Canada’s BoC cuts rates for second consecutive month, lowers growth output
The news: The Bank of Canada (BoC) trimmed its key interest rate for the second consecutive month, cutting it by 25 basis points to 4.5% as it expects weak household spending to lower economic growth this year.
The numbers: BoC Governor Tiff Macklem said further reductions are likely if inflation continues to cool, targeting a 2% rate by late 2025. The central bank revised its GDP growth forecast for 2024 down to 1.2% from 1.5%, citing increased household debt repayments limiting discretionary spending.
The bank said wage growth was moderating but remains elevated, despite an unemployment rate of 6.4%.
The BoC expects overall inflation at 2.6% this year, 2.1% in 2025, and 2.4% in 2026, with growth picking up in late 2024 from stronger exports and a potential recovery in household spending.

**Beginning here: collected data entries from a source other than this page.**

tetragonal Co2B(101) on cubic Ge(110), lattice match 3 was studied in ML-r²SCAN+rVV10 (remark: this method failed a lab check), where its work of separation equals 3.0 J/m².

Learned estimates of DFT results for known or invented materials (not calculations):

Calculations on amorphous Sn17Se83 with ML-r²SCAN+rVV10 (remark: a learned potential made the glass) yield an energy of formation ΔEf of -0.09 eV/atom.
Calculations on GaCuPd2 (I4/mmm) with ML-r2SCAN yield an estimated E_gap of 0.00 eV.
Calculations on the WYO4 (010) surface (Cmmm) with ML-r²SCAN+U yield a VBM depth below vacuum of 4.94 eV.
With ML-r²SCAN+rVV10 with HSE06 band edges, we obtain for Mg on Si's site in SiS2 (I-43m) (remark: further charges may be stable) an ε(+1/0) − Ev of 0.77 eV.
Calculations on ScSb(100) [Fm-3m] on a SiO2(001) [P41212] substrate with ML-r²SCAN+rVV10 (remark: this method failed a lab check) yield a separation work of 1.52 J/m^2.
With ML-r²SCAN+rVV10, we obtain for amorphous (HfO2)0.5(MgO)0.47(TiO2)0.03 (remark: a learned potential made the glass) an energy of formation ΔEf of -3.42 eV/atom.
Calculations on Cu(111) on a β-YF3-structured YF3(001) substrate with ML-r²SCAN+rVV10 with HSE06 band edges yield an electron Schottky barrier of 4.50 eV.
Calculations on ZnGeAsP (Cc) with ML-G0W0 with spin-orbit coupling yield an estimated E_gap of 1.62 eV.
With ML-r2SCAN, we obtain for C49-TiSi2 on β-Ga2O3(100) an interfacial energy γ of -1.55 J/m^2.
Calculations on URbO3F (P21/m) with ML-r2SCAN (remark: without LO-TO splitting) yield an ω_max(Γ) of 847 cm-1.
With ML-r2SCAN, we obtain for the AlAgSc (10-10) surface (P63/mmc) a specific surface energy of 1.61 J/m^2.
With ML-r²SCAN+rVV10, we obtain for HgCdTe2(001) [P-4m2] [zincblende (100)] on an Os(10-10) [P63/mmc] substrate (remark: this method failed a lab check) a separation work of 2.13 J/m^2.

The context: The BoC had maintained its policy rate at a two-decade high of 5% for nearly a year to combat high inflation before reducing it in June.
Money markets see a 53% chance of another cut in September. Although rates seemed to trend downward now, Governor Macklem said interest rate decisions will still be data dependent.
The Canadian dollar fell 0.06% against the US dollar after the announcement.
What they said: "The dovish language in the releases paints a picture of officials who are growing more worried about the likelihood of recession," Royce Mendes, a macro strategist at Desjardins Group said.